In taking his appeal the appellant raises three questions, to wit:
1. Is appellee estopped from asserting its lien against appellant by reason of its conduct in filing its lien for record? (Appellant did not file its lien, in the office of the Motor Vehicle Commission in Tallahassee, within 10 days as required by Section 319.23(5), F.S.A.)
2. When are liens considered filed under the terms of Chapter 319, F.S.A., i.e. when submitted to an agent of the Motor Vehicle Commissioner in the field, or when actually received by the Motor Vehicle Commissioner in Tallahassee?
3. Was there a duty on the part of appellant to make inquiry to each of the private tag agencies in the State of Florida as to liens, or could he rely on the records of the Motor Vehicle Commissioner in Tallahassee?
The first question, that of estoppel, is disposed of on technical grounds. The appellant, in paragraph 6 of his answer, pleaded estoppel as a defense. On motion of appellee, this portion of the answer was stricken by the court and appellant was allowed to plead further, which he did not do. Estoppel is an affirmative defense which must be specially pleaded and is waived if not pleaded. MacGregor v. Hosack, Fla., 58 So. 2d 513. 30 F.S.A. Florida Common Law Rules, Rule 9(d). Further, the action of the court in striking the pertinent portion of appellant's answer is not assigned as error, and therefore is not properly before us.
The second question raised by appellant does not appear to be based on any ruling or decision of the court below, and in any event we think it is unnecessary to be decided by us in reaching a decision since we do not agree, as contended by appellant, that Section 319.15, F.S.A., is applicable, but construe the following portion of Section 319.27(2) to be controlling in factual situations such as found here.
"* * * Provided, however, that the lien shown on the application for original certificate of title shall take priority over all liens or encumbrances filed subsequent to the date shown on such application. * * *"
We have previously held that Section 319.27, F.S.A., controls the rights of the owners of chattel mortgages, conditional sales contracts, or similar instruments covering a motor vehicle.
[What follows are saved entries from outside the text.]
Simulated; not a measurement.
{"formula": "Ba3Hf2O7", "space_group": "I4/mmm", "property": "point defect", "of": {"defect": "La on Ba's site", "site": ["Ba", "4e", 0, 0, 0.1861]}, "method": {"name": "HSE06 supercell at one k-point, with the atoms held where r²SCAN left them after a search in PBEsol, and corrected for its size", "program": "VASP 6.6.1, with our DFT code for the band gap and the permittivities, and pydefect 0.10.1 for the correction"}, "notes": ["Charges from +1 to −1 were calculated, in a supercell of 108 atoms whose images lie 12.5 Å apart. There, at one mean-value k-point, away from Γ, VASP relaxed eleven defect structures with PBEsol, and then, with r²SCAN, the best at each charge that the defect held. A relaxation stops, often at its first step in the second functional, once it is predicted to gain under 4 meV more in the first or 8 meV in the second, and that gain is counted. One that runs out of steps may have up to 50 meV left. The size correction (after Kumagai and Oba) uses a static permittivity of 22 to 34 by axis. Of two sites it is on the one that is lowest at a charge of +1, by 0.35 eV in PBEsol. Its other charges were started only there, and on another site its levels may differ.", "Only the nearest neighbours are listed, so longer bonds may be left out.", "The remaining notes are on the crystal's structure and ground state.", "The gap in r²SCAN is typically 20 to 30% too narrow, by our tests."], "caution": "Some of these results are doubtful; see the notes after them.", "values": {"host_band_gap_eV": 5.19, "stable_charges": null, "transition_levels": [{"charges": "+1/0", "above_valence_band_eV": null, "below_conduction_band_eV": null}]}, "structure": {"cell": {"a": 4.174, "c": 21.815}, "sites": [["Ba", "2a", 0, 0, 0], ["Ba", "4e", 0, 0, 0.1861], ["Hf", "4e", 0, 0, 0.4032], ["O", "2b", 0, 0, 0.5], ["O", "4e", 0, 0, 0.3078], ["O", "8g", 0, 0.5, 0.0958]], "relaxed_in": "r²SCAN", "starting_structure": "a calculated one from the Materials Project"}, "ground_state": {"method": "r²SCAN", "program": "our DFT code", "energy_above_hull_meV_per_atom": 0, "magnetic_order": "none"}, "notes_on_the_results": {"notes": ["VASP then ran HSE06 on two of the defect's structures and on the perfect cell, with the atoms held. Those are the states that were stable in r²SCAN or might become so, with any other spin that lay lowest in PBEsol but that neither of the two could hold, and the hybrid hasn't tested any other charge. The valence-band top is the perfect cell's highest level, moved by r²SCAN's step from its k-point to the true top, and the gap of 5.2 eV is HSE06's by our DFT code. These values leave out spin–orbit coupling, which narrows the ground state's gap by 0.04 eV.", "The study in r²SCAN has these doubts. At a charge of 0 the electron settles on La, whose empty 4f levels r²SCAN puts too low, so that charge's energy and levels aren't settled. The hybrid ran only on its structures, so a level beside a charge of 0 isn't settled here either.", "As the Fermi level rises through the gap, the defect's charge seems to go from +1 to 0. (+1/0) isn't settled: at a charge of 0, the study in r²SCAN, with self-interaction taken out, traps its electron, and the hybrid binds it less than that study does, and by under 0.6 eV if at all, on a structure from that study. It isn't known whether the defect can turn negative.", "Counting from the valence-band top, the study from r²SCAN's energies, in the same gap, has (+1/0) at 4.53 eV. That study's energy at a charge of 0 isn't plain r²SCAN's, whose self-interaction tends to spread a carrier. The trapped electron's energy is taken from its orbital, as calculated in the same structure without that carrier. Not all of that study's levels are settled.", "At a charge of +1, it has 9 O at 2.60 to 2.82 Å, where Ba had 9 O at 2.66 to 2.95 Å.", "With self-interaction taken out, the study in r²SCAN traps an electron 0.66 eV from the conduction-band bottom, at a charge of 0. Methods can differ by half an eV or more on such a carrier, even on one structure.", "Where La has a partly filled d or f shell, its levels are less sure, since its structures and spins come from semilocal functionals, and a hybrid too can misplace such a shell. At a charge of −1 the extra electrons spread widely from each of the search's usual starting structures that settled in PBEsol, whose conduction band lies too low. So four distorted starting structures were relaxed again at a k-point where that band lies 0.19 eV higher. The lowest structure that kept those electrons localised gave no such state back at the usual k-point, with its atoms held. A DX centre isn't ruled out.", "These further numbers aren't settled. A state at a charge of 0 isn't counted, since a carrier is bound less than in r²SCAN with its self-interaction taken out. If it is counted, then by HSE06's own states, at +1 and 0, (+1/0) lies 0.05 eV inside the conduction band.", "No starting structure put a second electron into the first one's distortion, so a state with two may lie lower than any here, which would deepen its level or add one.", "HSE06 often makes so wide a gap too narrow, by a few tenths of an eV or, in the widest, by over 2 eV, so levels may lie further from one edge or both than is given, and one just inside the true gap may be missed."], "on_the_method": {"known_error": "Twenty donors' levels were 0.13 eV from measured ones on average, but the eight deeper than 0.1 eV were 0.3 off and the worst 1.2."}}, "run_times": {"this_property": ["Our DFT code, r²SCAN single point (12 atoms, 64 k-points): 14 s on 4 vCPUs (AMD EPYC 7R43).", "Our DFT code, HSE06 single point with band energies (12 atoms, 25 k-points, bands at 5 k-points): 24 s on 16 vCPUs (AMD EPYC).", "Our DFT code, r²SCAN single point with band energies (12 atoms, 147 k-points, bands at 4 k-points): 14 s on 4 vCPUs (Intel Xeon Platinum 8488C).", "Our DFT code, r²SCAN DFPT Γ-point phonons, permittivity and Born charges with their ground state (12 atoms, 64 k-points, further k-points of its own for the field's response): 27 s on 16 vCPUs (Intel Xeon).", "pydefect, finite-size charge corrections, 17 runs: 2 to 4 s each on 4 vCPUs (Intel Xeon), summing to 43 s.", "Its runs, timed or not, include those on the perfect crystal, and the semilocal search for the defect's structures."]}}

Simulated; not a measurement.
{"formula": "K2USnO6", "space_group": "Fm-3m", "property": "relaxed structure and formation energy", "method": {"name": "r²SCAN", "program": "dft", "known_error": "On compounds of Pa to Cm in our tests, with or without rVV10, it missed over 50 measured formation enthalpies by 0.07 to 0.08 eV per atom and 147 volumes by 2.2% on average. Its competing phases and elements may have used any of our builds. Put on one zero, their energies agreed within 0.13 meV per atom in nine of ten, but about one magnetic run in fifty ended in another state."}, "notes": ["A learned potential took the relaxation's first steps, and DFT finished it. No distortion of lower symmetry was looked for, except any that an order of spins or orbitals brings, so the crystal may be unstable against one.", "The values with spin–orbit coupling rest on a further run, with no atom moved. All the others leave it out. With Pa to Cm we haven't tested the coupling's effect on the formation energy against measurement, and it can differ much between functionals and between programs.", "The hull is built from a list of measured and predicted phases of these elements, in the same method. Most of those were relaxed by a learned potential and then loosely by DFT, which in a few left the potential's cell as it was.", "In our tests the cohesive energies of Th to Cm missed by up to 1 eV per atom.", "The formation energy is relative to bcc K, α-U, grey Sn and O₂ molecules.", "Our list of phases has no other structure of this formula, so none was compared.", "Uranium has no stable isotope, so this crystal is radioactive.", "Where empty 5f levels set the gap, that in r²SCAN can be far narrower than a hybrid functional's, and we haven't tested it against measurement.", "With spin–orbit coupling a gap in r²SCAN is usually too narrow, so it needn't be nearer the real one than the gap without."], "structure": {"cell": {"a": 8.301}, "sites": [["K", "8c", 0.25, 0.25, 0.25], ["U", "4a", 0, 0, 0], ["Sn", "4b", 0.5, 0.5, 0.5], ["O", "24e", 0.2506, 0, 0]], "relaxed_in": "r²SCAN", "before_relaxation": {"source": "a calculated one from the Alexandria database", "space_group": "Fm-3m", "cell": {"a": 8.399}, "sites": [["K", "8c", 0.25, 0.25, 0.25], ["U", "4a", 0, 0, 0], ["Sn", "4b", 0.5, 0.5, 0.5], ["O", "24e", 0.2494, 0, 0]]}}, "values": {"formation_energy_eV_per_atom": -2.56, "energy_above_hull_meV_per_atom": 0, "cohesive_energy_eV_per_atom": 5.31, "band_gap_eV": 2.24, "gap_is_direct": true, "least_direct_gap_eV": 2.24, "density_g_per_cm3": 6.16, "volume_Å3_per_atom": 14.3, "magnetic_order": "none", "formation_energy_with_spin_orbit_eV_per_atom": -2.583, "band_gap_with_spin_orbit_eV": 1.9, "least_direct_gap_with_spin_orbit_eV": 1.91, "dimensions_of_bonding": 3, "is_polar": false, "nearest_neighbours_Å": {"Sn–O": 2.07, "U–O": 2.08, "K–O": 2.93}, "neighbours": {"K": "12 O at 2.93 Å [KO₁₂ cuboctahedron]", "U": "6 O at 2.08 Å [UO₆ octahedron]", "Sn": "6 O at 2.07 Å [SnO₆ octahedron]", "O": "1 Sn at 2.07 Å, 1 U at 2.08 Å and 4 K at 2.93 Å"}, "shortest_distances_of_other_pairs_Å": {"K–U": 3.59, "K–Sn": 3.59}, "lowest_mixture_of_other_formulas": [{"formula": "K2UO4", "space_group": "I4/mmm", "share_of_atoms": 0.7, "formation_energy_eV_per_atom": -2.853, "structure_is_from": "the Materials Project"}, {"formula": "SnO2", "space_group": "P4_2/mnm", "share_of_atoms": 0.3, "formation_energy_eV_per_atom": -1.869, "structure_is_from": "the Materials Project"}], "energy_above_that_mixture_meV_per_atom": -2}, "notes_on_the_results": {"notes": ["Through its 6 O, U shares corners with 6 Sn. Through its 6 O, Sn shares corners with 6 U. That count leaves out K.", "No moments survive from a start with parallel spins.", "The band gap is direct, at Γ."]}, "run_times": {"relaxation_and_ground_state": ["The learned potential PET-OMat, first guess at the structure, which DFT may not use (10 atoms): 7 s on 4 vCPUs (Intel Xeon).", "r²SCAN single point, 3 runs (10 atoms): from 6 s (7×7×7 k-mesh) to 17 s (4×4×4 k-mesh, spin-polarised) on 4 vCPUs (Intel Xeon), summing to 29 s.", "r²SCAN relaxation (10 atoms, 4×4×4 k-mesh, 5 steps): 14 s on 4 vCPUs (Intel Xeon).", "r²SCAN single point with band energies, 2 runs (10 atoms, 4×4×4 k-mesh): 13 s (bands at 14 k-points) and 14 s (bands at 32 k-points) on 4 vCPUs (Intel Xeon).", "r²SCAN+SOC single point with band energies (10 atoms, 4×4×4 k-mesh, bands at 8 k-points): 12 s on 4 vCPUs (Intel Xeon).", "r²SCAN+SOC single point with band energies (10 atoms, 4×4×4 k-mesh, with a search for the band edges over many further k-points): 8 s on 16 vCPUs (Intel Xeon).", "Together these used 8.1 vCPU-minutes."]}}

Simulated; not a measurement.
{"formula": "Be2PN3", "space_group": "Cmc2_1", "property": "relaxed structure and formation energy", "method": {"name": "r²SCAN", "program": "dft", "known_error": "On compounds other than oxides and halides in our tests, it missed measured formation enthalpies by 0.06 eV per atom and volumes by 1.6% on average. Its competing phases and elements may have used one too. Put on one zero, their energies agreed within 0.13 meV per atom in nine of ten, but about one magnetic run in fifty ended in another state."}, "notes": ["A learned potential took the relaxation's first steps, and DFT finished it. No distortion of lower symmetry was looked for, except any that an order of spins or orbitals brings, so the crystal may be unstable against one.", "The hull is built from a list of measured and predicted phases of these elements, in the same method. Most of those were relaxed by a learned potential and then loosely by DFT, which in a few left the potential's cell as it was.", "A label such as N1 counts that element's sites, in the structure's order.", "The formation energy is relative to hcp Be, black P (measured enthalpies usually start from red P or else from white P, which lies higher) and N₂ molecules.", "Our list of phases has no other structure of this formula, so none was compared.", "The gap in r²SCAN is typically 20 to 30% too narrow, by our tests."], "values": {"formation_energy_eV_per_atom": -1.169, "energy_above_hull_meV_per_atom": 0, "cohesive_energy_eV_per_atom": 5.39, "band_gap_eV": 5.53, "gap_is_direct": false, "least_direct_gap_eV": 5.71, "density_g_per_cm3": 3.23, "volume_Å3_per_atom": 7.81, "magnetic_order": "none", "dimensions_of_bonding": 3, "is_polar": true, "nearest_neighbours_Å": {"P–N": 1.61, "Be–N": 1.72}, "neighbours": {"Be": "4 N (2 at 1.72, 1 at 1.74 and 1 at 1.84 Å) [BeN₄ tetrahedron]", "P": "4 N (2 at 1.61, 1 at 1.69 and 1 at 1.70 Å)", "N1": "2 P at 1.69 and 1.70 Å and 2 Be at 1.84 Å", "N2": "1 P at 1.61 Å and 3 Be (2 at 1.72 and 1 at 1.74 Å)"}, "shortest_distances_of_other_pairs_Å": {"Be–Be": 2.77}, "lowest_mixture_of_other_formulas": [{"formula": "BeP2N4", "space_group": "R-3", "share_of_atoms": 0.583, "formation_energy_eV_per_atom": -0.853, "structure_is_from": "the Materials Project"}, {"formula": "Be3N2", "space_group": "Ia-3", "share_of_atoms": 0.417, "formation_energy_eV_per_atom": -1.219, "structure_is_from": "the Materials Project"}], "energy_above_that_mixture_meV_per_atom": -164}, "structure": {"cell": {"a": 8.428, "b": 4.873, "c": 4.564}, "sites": [["Be", "8b", 0.1714, 0.1613, 0], ["P", "4a", 0, 0.3236, 0.484], ["N", "4a", 0, 0.3509, 0.8554], ["N", "8b", 0.16, 0.1733, 0.3794]], "relaxed_in": "r²SCAN", "before_relaxation": {"source": "a calculated one, made by putting other elements into a structure from the Materials Project or the Crystallography Open Database and relaxing it with the learned potential PET-OMat", "space_group": "Cmc2_1", "cell": {"a": 8.464, "b": 4.901, "c": 4.592}, "sites": [["Be", "8b", 0.1712, 0.1621, 0], ["P", "4a", 0, 0.3231, 0.4841], ["N", "4a", 0, 0.3511, 0.8557], ["N", "8b", 0.1601, 0.1723, 0.3793]]}}, "notes_on_the_results": {"notes": ["Through its 4 N, Be shares corners with 7 Be (Be–N–Be 104 to 107°) and 5 P. Through its 4 N, P shares corners with 10 Be and 2 P (P–N–P 115°).", "The relaxed crystal is itself among the listed phases, one built by analogy with a form of Mg₂PN₃.", "No moments survive from a start with parallel spins.", "The band gap is indirect, from a point near k = (0, 0.67, 0) to Γ. The least direct gap lies at Γ. Here k is in the reciprocal axes of the conventional cell."]}, "run_times": {"relaxation_and_ground_state": ["r²SCAN single point, 2 runs (12 atoms): 9 s (448 k-points) and 24 s (90 k-points, spin-polarised) on 4 vCPUs.", "r²SCAN relaxation (12 atoms, 90 k-points, 6 steps): 5 s on 16 vCPUs (AMD EPYC).", "r²SCAN single point with band energies, 2 runs (12 atoms, 90 k-points): 4 s (bands at 11 k-points) and 11 s (bands at 109 k-points) on 4 vCPUs (Intel Xeon 6975P-C).", "Together these used 4.5 vCPU-minutes."]}}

McQueen v. M & J Finance Corp., Fla., 59 So. 2d 49; Livingston v. National Shawmut Bank of Boston, Fla., 62 So. 2d 13; Vincent v. General Motors Acceptance Corporation, Fla., 75 So. 2d 778.
The third question raised by appellant need not be considered, since it does not relate to any ruling or decision of the court below, was not essential to its conclusion, and need not be determined by this Court in reaching a decision.
The basic question to be determined is whether the lien acquired by Colonial Finance Corporation was valid as against the appellant, who claims to be a good faith purchaser, for value and without notice of appellee's lien.
We feel that the court below decided this question properly. Appellant does not contend that the conditional sales contract, which was assigned to appellee, was not valid as against K.W. O'Haver, through whom appellant must trace his title. In the absence of some intervening principle of estoppel, no one can convey better title than he has, and conversely, in the absence of some such intervening right, one cannot claim a better title than he, in fact, receives. Glass v. Continental *877 Guaranty Corporation, 81 Fla. 687, 88 So. 876, 25 A.L.R. 312; Commercial Credit Co. v. Neel, 91 Fla. 505, 107 So. 639. As above stated the question of estoppel is not before us. Therefore, we must conclude that appellee's lien was a valid first lien, subject to its being recorded, according to the statute, before any other lien was recorded.
Appellee did file the first application for original certificate of title and its lien was properly shown thereon. Its lien therefore was prior in dignity to the rights of appellee. ยง 319.27(2), supra.
The judgment appealed from is affirmed.
DREW, C.J., and THOMAS and ROBERTS, JJ., concur.